I feel displaced and 100% uprooted. I realize so much of sanity is simply familiarity. But everything has been turned upside down. I have a roommate for the first time in nearly a decade, less space than I'm used to (and even less than I expected... should have measured the room better) and a lot of dangling todo's just sitting on my shoulders. Big, annoying, todos that I was never very good at getting around to but will have to very soon.

I actually hadn't put much thought into all the ramifications of this decision but they are certainly becoming clear now. I don't regret it yet but saving money will come with a price. This is just the kind of change I need to motivate me to start working towards something more for myself.

I cleaned the old apartment nicely and will do a walk through with the management tomorrow morning. I went to bed at 9:30 last night and will probably do it again tonight.
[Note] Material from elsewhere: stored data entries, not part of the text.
Calculated properties

formula; space group; system; experimental value; theory; remark; result
TiFeB₂; Pmn2₁, no. 31; -; -; PBE; not the ground state; calculated band gap 0.0 eV
LaB6; Pm-3m; neutral C interstitial, 28-atom cell, La-rich; -; PET-MAD-S 1.6 (machine-learned potential); -; formation energy 3.9 eV
Sb₂InP₃(11-20) surface; P-6m2, no. 187; 9.3 Å thick film; -; PBE; -; work function 4.6 eV
Al₃GaP₄; P-43m, no. 215; -; -; PBE+D3; -; highest zone-centre vibration of the computed cell 438.9 cm⁻¹
indium(I) iodide(001) surface; Cmcm, no. 63; 9.3 Å thick film; -; PBEsol; -; electron affinity 3.6 eV
Zn2SiGeN4; Pc; -; -; PET-OMat-S (machine-learned potential); -; elastic Debye temperature 654.0 K
WMo(100) surface; Cmmm, no. 65; 9.4 Å thick film; -; PBEsol; -; "mean distance to the nearest neighbour 2.642 Å; distance between the film's outermost nuclei 7.585 Å; shortest distance between two atoms 2.608 Å"
RuC₂(100) surface; Pmmn, no. 59; 6.4 Å thick film; -; r2SCAN; -; work function 4.7 eV
zinc-blende indium nitride; -; -; InN (P63mc): Debye temperature 660 K (calorimetric, fit over narrow temperature range, heat capacity Debye fit); PBE; -; "longitudinal speed of sound in a polycrystal 5.352 km/s; transverse speed of sound in a polycrystal 2.789 km/s; elastic Debye temperature 368.0 K"
indium monoselenide; Pnnm, no. 58; point defect Pb_In, 1 of 16 replaced; -; RPBE; doubtful: it includes the strain energy of another functional's geometry; substitution energy 0.6 eV
Si₃C₂Ge(100) surface; Imm2, no. 44; 9.7 Å thick film; -; PBE+D3(BJ); -; electron affinity 4.7 eV
HfTi3S4O4; Cmmm; -; -; WC; -; calculated band gap 0.0 eV
titanium dioxide(010) surface; Pnma, no. 62; 7.5 Å thick film; TiO2 (anatase, I41/amd): ionisation energy 7.3 eV (valence band maximum relative to vacuum); LDA; -; ionization potential 8.0 eV
KAlTe2; I4/mcm; (101) surface, 10.7 Å film; -; HSE06@PBE; -; electron affinity 2.6 eV
HAlO₂(001) surface; Pa-3, no. 205; 7.1 Å thick film; HAlO2 (boehmite, Cmcm): mean surface energy 0.5 J/m²; PBEsol; -; surface energy 1.0 J/m2
HfWN₂; P-6m2, no. 187; neutral point defect V_Hf, 36-site supercell; -; PBE; -; "mean outward shift of the defect site's first shell of neighbours 0.038 Å; largest shift of a host atom 0.050 Å"
ZnCdSn2O6; Cm; -; -; PBE; doubtful; hole mass (harmonic mean over directions) 2.200 m_e
Li3Ga2; R-3m; (0001) surface, 4.6 Å film; -; PBEsol; -; work function 2.8 eV
L12 MnNi₃(111) surface; Pm-3m, no. 221; 4.1 Å thick film; -; PBEsol; doubtful: it includes the strain energy of another functional's geometry; surface energy 2.8 J/m2
InScN2; P3m1; (11-20) surface, 3.5 Å film; -; PBEsol; -; ionization potential 4.5 eV
Hf₂ZrS₆; C2/m, no. 12; -; -; PBE+D3(BJ); -; volume 22 Å³/atom
Al₄P₃As; Amm2, no. 38; neutral point defect V_As, in-plane strain: -1% biaxial, plane: (001), cell size: 32 atoms, μ_i = μ_i(pure element); -; revPBE; doubtful: it includes the strain energy of another functional's geometry; formation energy 3.5 eV
Pd₂In₂Bi; P3m1, no. 156; point defect Pb_In (site 4 of 4), 25% Pb-doped; -; r2SCAN; -; density of states within about 0.4 eV of the Fermi level 0.423 states/eV per atom
In2Te3; R-3m; sheet, 3 layers; -; PBE+D3(BJ); -; density of states within about 0.2 eV of the Fermi level 0.328 states/eV per atom
KAgBr₂(10-10) surface; P-3m1, no. 164; 11.0 Å thick film; -; HSE06@PBE; -; ionization potential 6.4 eV
Cu₂Al₃; R-3m, no. 166; point defect Au_Cu, 12.5% Au-doped; -; PBE; -; density of states within about 0.4 eV of the Fermi level 0.323 states/eV per atom
silicon phosphide; -; atomically thin sheet; -; revPBE; -; electron affinity 3.8 eV
CdSn₂Te₃; P-3m1, no. 164; -; -; PBE; doubtful; density of states within about 0.4 eV of the Fermi level 0.221 states/eV per atom
2H-CuInO2; P63/mmc; -; -; HSEsol; -; "calculated widest gap near the Fermi level 1.753 eV; calculated gap between filled and empty levels 1.753 eV"
Ge₃Si; R3m, no. 160; neutral point defect Siᵢ, 28-site supercell; -; PBEsol; doubtful: the result may have an error that comes from the set-up or the analysis; largest shift of a host atom 2.344 Å
WRuO₄(100) surface; Cmmm, no. 65; 6.8 Å thick film; -; PBE; -; "mean distance to the nearest neighbour 1.906 Å; distance between the film's outermost nuclei 6.732 Å; shortest distance between two atoms 1.796 Å"
MnP-type nickel monosilicide(001) surface; -; 14.1 Å thick film; -; LDA; -; density of states within about 0.2 eV of the Fermi level 0.425 states/eV per atom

But man I feel really really weird.

2 comments:

That Birdhouse said...

we keep saying moving sucks. but's more than just putting stuff in boxes and moving them from location a to location b. it's the reevaluation of your life. to look through your possessions and realize that most have no use or certain things that used to mean so much, mean nothing now. and you start to wonder, what mean's anything to me now? and will it mean something in another five years?

- said...

exactly. I threw away bags of crap I dont need and still have a garage full of boxes that I am debating of just trashing entirely. When I get another apartment in a few months its going to be practically empty. I cant tell if that is an accomplishment or a defeat.